NEW YORK - MAY 12: A member of the security detail for John Bolton, the United States Ambassador to the United Nations, speaks on his radio in front of a reproduction of the Pablo Picasso painting “Guernica” May 12, 2006 at the United Nations headquarters in New York. The United Nations headquarters, completed in 1952, is widely considered to be a landmark achievement of the International Style of architecture, a style that reached a massive climax with the construction of the World Trade Center 20 years later. (Photo by Chris Hondros/Getty Images)UNITED NATIONS
“Guernica,” Pablo Picasso’s jolting antiwar masterpiece, soon will leave the United Nations for a safer berth in London, but whether it will return depends on one of America’s wealthiest families.
A full-sized tapestry of the legendary painting has been hanging outside the U.N. Security Council for two decades, providing an unavoidable view of war’s misery and pain whenever diplomats enter and leave the council chambers.

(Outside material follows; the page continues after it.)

Computed values

According to DFT (PBEsol), Pd₃Sn₂Sb₂ (palladium tin antimonide) (space group Cm, No. 8) has a density of 9.224 g/cm3, an average distance from each atom to its closest neighbor of 2.694 Å, a cell parameter a of 12.66 Å, a lattice parameter b of 4.243 Å, a c lattice constant of 5.540 Å and a β (conventional cell) of 104.4 degrees. At the DFT (PBEsol) level, hexagonal InGaO₃ shows a volume of 12 Å³/atom. When InGaO3 (P63/mmc) is measured, the volume is 11.42 Å³/atom (diffraction). According to DFT-LDA, a sheet of VPBr (biaxial in-plane strain ε = +2%) (remark: doubtful: the smearing may have much effect on the result) has a net spin moment of 0.0 μ_B/atom. At the DFT (PBE) level, MgAl₂SiO₆ (space group P-6m2, No. 187) (3 GPa) shows a volume of 10 Å³/atom. According to SevenNet-0 (machine-learned potential), NbZr₃O₈ (niobium zirconium oxide) (space group Pmm2, No. 25) has a heat of formation of -3.1 eV atom⁻¹. At the PBE+D3 level, ZnSnN2 (space group P-6m2) shows a volume of 15 Å³/atom. According to PBE+D3, In₂PAs (space group P-4m2, No. 115) has a lowest optical phonon frequency at Γ (imaginary shown as negative) of 56.47 cm-1. At the SCAN level, GaAlN₂ (gallium aluminum nitride) (space group P4/mmm, No. 123) ((001) plane strained biaxially by +1.6%) shows a volume of 9 Å³/atom. At the DFT (PBE) level, TiMnO₄ (titanium manganese oxide) (space group Pmn2₁, No. 31) (remark: not the ground state) shows a largest local magnetic moment (spin contribution) of 2.928 μ_B. At the DFT (PBE) level, In4S3Se3 (space group R32) shows a heat of formation of -0.5 eV atom⁻¹. At the DFT (PBEsol) level, intermetallic TiNiZn₂ (space group Fm-3m, No. 225) shows a density of 7.641 g/cm3, an average distance from each atom to its closest neighbor of 2.559 Å, a cell parameter a of 5.909 Å and an average nearest-neighbor distance at the 8-coordinate Ni site of 2.559 Å. According to rev-vdW-DF2, intermetallic RhPtCo₃Al₁₀ (space group Pm, No. 6) ((001) plane strained biaxially by +2.25%) has a calculated band-gap energy of 0.0 eV. According to DFT (PBEsol), beta-cobalt has a density of 9.427 g/cm3, an average distance from each atom to its closest neighbor of 2.449 Å, a cell parameter a of 3.463 Å and an average nearest-neighbor distance at the 12-coordinate Co site of 2.449 Å. In the lab, it shows a density of 8.8 g/cm³ (fcc, 298 K) and a = 3.544 Å (γ (β), face-centered cubic). At the DFT (PBE) level, HfMoN₂ (hafnium molybdenum nitride) (space group P-6m2, No. 187) shows a DOS near EF (about ±0.2 eV) of 0.627 states/eV per atom, a mean Fermi speed of 2.648 10⁵ m/s, an arithmetic mean of the Voigt and Reuss shear moduli of 121.2 GPa, a Hill-averaged Young's modulus of 318.5 GPa, a C11 of 464.3 GPa and a C12 of 183.1 GPa. At the r2SCAN0 level, CaMgCl4 (space group C2/m) (+2% uniaxial strain along [010]) (remark: doubtful: it includes the strain energy of another functional's geometry) shows an elastic strain energy of 0.876 meV/atom. At the Stillinger-Weber (force field) level, Cd₄Zn₂S₅Te (space group P3m1, No. 156) shows a bulk modulus of 73 GPa. At the DFT (PBEsol) level, Mg3ZnS3Se (space group Pmm2) (-3% biaxial strain in the (001) plane) shows a cell parameter a of 3.863 Å, a lattice parameter b of 7.797 Å, a c lattice constant of 5.841 Å, a density of 2.959 g/cm3, an average distance from each atom to its closest neighbor of 2.395 Å and a minimum distance from S to its nearest neighbors of 2.335 Å. At the DFT (PBE) level, cubic perovskite cesium cadmium fluoride (remark: without LO-TO splitting) shows a highest Γ-point phonon frequency of 334 cm-1. At the rev-vdW-DF2 level, Mg3GeO4 (space group Cm) (+3% biaxial strain in the (010) plane) shows a cell parameter a of 4.412 Å, a lattice parameter b of 4.169 Å, a c lattice constant of 10.09 Å, a density of 3.821 g/cm3, an average distance from each atom to its closest neighbor of 2.022 Å and a minimum distance from Ge to its nearest neighbors of 1.902 Å. At the PBE0 level, CdZn₃S₄ (cadmium zinc sulfide) (space group Pm, No. 6) shows a calculated smallest valence-to-conduction band gap at the same k-point of 3.449 eV. In the lab, Cd0.25Zn0.75S (alloy, P63mc) shows a band gap of 3.2 eV (film, optical absorption). According to DFT (PBEsol), SnGeSi₂Se₈ (space group Imm2, No. 44) has a heat of formation of -0.1 eV atom⁻¹. At the r2SCAN meta-GGA level, intermetallic RuCuAl₄ (space group Cmmm, No. 65) ((100) plane strained biaxially by -1%) shows a DOS near EF (about ±0.2 eV) of 0.292 states/eV per atom, an elastic strain energy of 2.269 meV/atom and a mean biaxial stress (tension positive) of -2.714 GPa. According to r2SCAN meta-GGA, Si₈CGe₇ (space group Amm2, No. 38) (under uniaxial strain of +2% in the [100] direction) has a DOS near EF (about ±0.4 eV) of 0.056 states/eV per atom, an elastic strain energy of 3.763 meV/atom and a σ (uniaxial, tension positive) of 3.034 GPa. At the DFT (PBEsol) level, Zn₂SnGeO₆ (space group C2/m, No. 12) (under uniaxial strain of -1% in the [001] direction) shows an elastic strain energy of 0.932 meV/atom and a σ (uniaxial, tension positive) of -2.388 GPa. According to PBE+D3(BJ), WMoS4 (space group P-3m1) (+1% biaxial strain in the (0001) plane) has a volume of 18 Å³/atom. At the DFT-LDA level, intermetallic Ni₂ZnTi (space group Fm-3m, No. 225) shows a volume of 12 Å³/atom. According to GW (G0W0 from PBE), HfSnS₄ (hafnium tin sulfide) (space group P-3m1, No. 164) ((0001) plane strained biaxially by +0.8%) has a calculated smallest valence-to-conduction band gap at the same k-point of 2.546 eV. At the PET-OMAD-S (machine-learned potential) level, Hf₃ZrO₈ (hafnium zirconium oxide) (space group Amm2, No. 38) (uniaxial ε_[010] = -2.4%, ε⊥ = 0) shows an elastic strain energy of 7.676 meV/atom and a σ (uniaxial, tension positive) of -9.690 GPa. According to r2SCAN+SOC, intermetallic BaAl₂ (space group Fd-3m, No. 227) has a volume of 26 Å³/atom. According to DFT (PBEsol), MgCdZn₂O₄ (magnesium cadmium zinc oxide) (space group Cm, No. 8) has a calculated smallest valence-to-conduction band gap at the same k-point of 0.749 eV. At the DFT (PBE) level, CaMgF₄ (calcium magnesium fluoride) (space group Cmmm, No. 65) (under uniaxial strain of +2.4% in the [100] direction) shows a volume of 14 Å³/atom. According to DFT (PBEsol), Mo₄InSe₈ (molybdenum indium selenide) (space group F-43m, No. 216) (under uniaxial strain of +1.5% in the [110] direction) (remark: doubtful: the cells may differ in a second way, such as a distortion that only some of them made, so their differences needn't come from the stated change) has a net spin moment of 0.1 μ_B/atom.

Diplomats and bureaucrats are keenly aware of Picasso’s antiwar sentiment. In February 2003, the tapestry, which formed a backdrop for TV interviews of Security Council members, was covered by a blue banner with the U.N. logo on the days the council discussed the looming Iraq invasion.
The drape was removed after it sparked international outrage. No one inside the United Nations or key diplomats ever claimed responsibility for the cover-up, although suspicion settled on the United States.
The exile of “Guernica” to London’s Whitechapel Gallery, due to take place this spring, is described as a precautionary action. The United Nations headquarters will undergo an ambitious demolition and reconstruction soon, meaning that hundreds of pieces of art, artifacts and kitsch will need to find new homes for the next four years.
“I’m glad they’re taking it,” chief architect Michael Adlerstein told The Washington Times. “It’s one piece we won’t have to find space for” in storage or on the walls of the temporary conference building taking shape in the U.N. compound.
The tapestry, commissioned by Nelson Rockefeller in 1955, is on long-term loan from the Rockefeller family. His widow, Margaretta “Happy” Rockefeller, has approved the Whitechapel loan, and some here are concerned that she won’t return it to the United Nations.
The Rockefeller Foundation has declined comment on whether she will give it back.
Guernica” will be on display at Whitechapel for at least a year, starting in April.
Picasso painted the original in 1937 as a protest against German planes bombing the Basque town of Guernica with the tacit permission of Gen. Francisco Franco, who was then leader of Spain.
The work is an abstract scream of anguish depicting the horror of war on civilians, children and animals.
After decades at the Museum of Modern Art in New York, the original painting was finally returned to the Reina Sophia Museum in Madrid in 1992 and is now considered too fragile for travel.
U.N. officials are hoping the tapestry will be returned to the United Nations as soon as the renovation is complete. But its fate is in the hands of the Rockefellers, Mr. Adlerstein said.
The Whitechapel gallery had asked to borrow the tapestry for a show about art and propaganda.